Climate has become a key political issue in recent years. The meaning and understanding of climate, however, has been subject to significant changes during the 20th century. The “modernizing of climate” refers to a range of intertwined developments such as the following. 1) Research and discourse about climate today takes place in a context of environmental concern. The understanding of climate change as a future risk to humankind and life in general is new and only emerged in the second half of the 20th century. 2) The term “climate” was subject to significant broader changes. Classical climatology conceived of climate as constant in human timescales. Only in the course of the 20th century the idea of climate change within decades emerged and became dominant towards the end of the century. 3) Climate used to be a geographical concept and climatology a geographical discipline. Climate was understood as linked to a specific geographical location. Today, in contrast, climate is conceived of as a physical and complex global phenomenon. The link to geographical locations and, hence, the link to a scale compatible with human experience has largely disappeared. 4) The science of climate moved from a predominant empirical tradition to a predominantly theory-based science grounded in quantitative physical laws, written in the language of mathematics, represented in complex computer models and simulations and fed with multiply processed and manipulated data
Modernizing climate has contributed significantly to improving the understanding of physical climatic processes. On the other hand, it favored certain approaches and types of knowledge to others, physical to geographical, large-scale to regional-, small- and micro-scale, reductionist quantitative to holistic qualitative, scientific to local and indigenous forms of knowledge. It is the scope of the workshop to investigate and discuss the modernization of climate with particular focus on the Nordic countries and Germany, which had a particularly rich history of environmental, atmospheric and geophysical sciences with an interest in climate. While origins of the modernization of climate date back to the 19th century, it attained significant impact in the second half of the 20th century. The workshop, thus, puts the focus on the postwar period with exceptional forays into the interwar years or earlier periods. It aims at covering the history of a broad range of disciplines and research domains related to climate, weather and environment including climatology, meteorology, glaciology etc. as well as research traditions from local scale empirical observation to global scale numerical modeling and simulation.

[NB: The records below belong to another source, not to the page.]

Calculated properties

silver sulfide Ag2S3 (Fdd2) by r2SCAN+rVV10 → energy separation between the two highest valence bands 0.51 eV
double perovskite neodymium magnesium titanate by DFT-r2SCAN → energy separation between the two highest valence bands 0.00 eV
C16H15NOS (Cc) by r2SCAN+rVV10 → energy separation between the two highest valence bands 0.00 eV
CeNI (P4/nmm) by r2SCAN+rVV10 → energy separation between the two highest valence bands 0.00 eV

Simulation summary

formula	symmetry	method	result	lab value
Pd6PtAu	C2/m, no. 12	r2SCAN	Bader volume averaged over Pd sites 14.7 Å^3; Bader volume averaged over Pt sites 16.9 Å^3; Bader volume averaged over Au sites 17.2 Å^3	-
LiMnRuO6	C2, no. 5	r2SCAN	volume 11.6 Å^3/atom	-
TiNiRhGe	I-4m2, no. 119	r2SCAN	ħω_p 1.77 eV; rms Fermi velocity ⟨v_F²⟩^(1/2) 3.40 ×10⁵ m/s; ρ0 × λ 59.1 ×10⁻¹⁶ Ω m²; minimum plasma energy ħω_p 1.35 eV; plasma frequency along the direction where it is highest 2.39 eV; resistivity × MFP along the best axis 37.3 ×10⁻¹⁶ Ω m²	-
Sc3Ti2TaN6	C2/m, no. 12	r2SCAN	theoretical E_gap with SO coupling 0.00 eV	-
Mg3Bi2	R-3c, no. 167	r2SCAN+rVV10	G-modulus 18.6 GPa; Young's modulus E 47.7 GPa; Poisson ratio (ν) 0.28; crystal density 5.72 g/cm3; bulk modulus B 34.2 GPa; universal anisotropy index A^U 0.80	Mg3Bi2 (P-3m1): shear modulus 13.4 GPa (resonant ultrasound spectroscopy), Young's modulus 36 GPa (by resonant ultrasound spectroscopy), density 5.945 g/cm³ (298 K); Mg3Bi2 (trigonal CaAl2Si2-type, P-3m1): bulk modulus 37 GPa (300 K, equation of state fit to powder XRD)
C20H12B2Br2	P2_1/c, no. 14	r2SCAN+rVV10	zz component of the B electric-field-gradient tensor in its principal axis system -3.51 ×10²¹ V/m²; EFG asymmetry parameter η at the B site 0.98; modulus of the boron nuclear quadrupole coupling e²Qq/h 3.44 MHz; highest NQR transition frequency for B 1.98 MHz; zz component of the Br electric-field-gradient tensor in its principal axis system 39.7 ×10²¹ V/m²; EFG asymmetry parameter η at the Br site 0.48	-
La2AgGa3	P3m1, no. 156	r2SCAN	real part ε1 of the complex permittivity for 633 nm light 0.35; dielectric loss factor ε″ at 633 nm wavelength 24	-
K2InCl4F	P4/mmm, no. 123	r2SCAN+rVV10 shifted to the HSE06 gap	refractive index at 589 nm (E ⊥ c) 1.66; refractive index along the c axis at 589 nm 1.59	-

## zirconium cobalt germanide (ZrCo6Ge6) (P6/mmm), (10-11) surface, 7.6-Å-thick slab
DFT (PBE) results
mean distance to the nearest neighbour: 2.419 Å
distance between the film's outermost nuclei: 6.459 Å
shortest distance between two atoms: 2.313 Å

## LaNi2Si (R-3m), (11-20) surface, 4.0 Å film
DFT (PBEsol) results
mean distance to the nearest neighbour: 2.407 Å
distance between the film's outermost nuclei: 1.980 Å
shortest distance between two atoms: 2.241 Å

## calcium bromide (CaBr2), (001)-oriented film, approximately 11 Å thick, with Pb on the outermost Ca sites
DFT (PBE) results
mean distance to the nearest neighbour: 2.875 Å
height between the outermost atoms: 8.852 Å
distance from a replaced site to the nearest atom of the rest of the film: 2.872 Å

## (001) B20 RhSn surface, 10.2-Å-thick slab
DFT-LDA results
mean distance to the nearest neighbour: 2.621 Å
distance between the film's outermost nuclei: 8.573 Å
shortest distance between two atoms: 2.580 Å

## InAlN2 (I-42d), (110) surface, 6.6 Å film
DFT (PBEsol) results
mean distance to the nearest neighbour: 1.901 Å
distance between the film's outermost nuclei: 5.313 Å
shortest distance between two atoms: 1.800 Å

## (11-20) AgInGe2O6 surface (R-3), 7.8-Å-thick slab
DFT (PBEsol) results
mean distance to the nearest neighbour: 1.874 Å
distance between the film's outermost nuclei: 7.538 Å
shortest distance between two atoms: 1.723 Å

## nickel silicide (NiSi), (001)-oriented film, approximately 11 Å thick, with Ge on the outermost Si sites
DFT (PBE) results
mean distance to the nearest neighbour: 2.294 Å
height between the outermost atoms: 10.51 Å
distance from a replaced site to the nearest atom of the rest of the film: 2.395 Å

## platinum palladium silicide (PtPdSi2) (Pmc21), (010) surface, 18.3-Å-thick slab
DFT (PBE) results
mean distance to the nearest neighbour: 2.425 Å
distance between the film's outermost nuclei: 17.00 Å
shortest distance between two atoms: 2.382 Å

We are particularly interested in bringing out different disciplinary perspectives, approaches and interests as well as competition, conflicts and collaborations across disciplinary boundaries. Major questions to be discussed comprise such as the following: Which research approaches were strong in the Nordic countries and in Germany? Which different disciplinary approaches and trajectories existed? Which roles played interaction and collaboration or competition and conflict between different disciplines? What was the significance of observational and monitoring technologies, instruments and other equipment used to transfer data and theory into comprehensive knowledge and predictive narratives? How did computer modeling and simulation play out in the Nordic countries and in Germany? How were computer-based approaches to the atmosphere negotiated by scientists from other domains and disciplines? What were the links between scientists and their institutions with politics, diplomacy and institutions, from ICSU and the IPCC to national organizations? Which roles were played by scientific institutions such as academies and major international conferences? To what extent did cooperation within the Nordic countries and with Germany shape research on and understandings of climate?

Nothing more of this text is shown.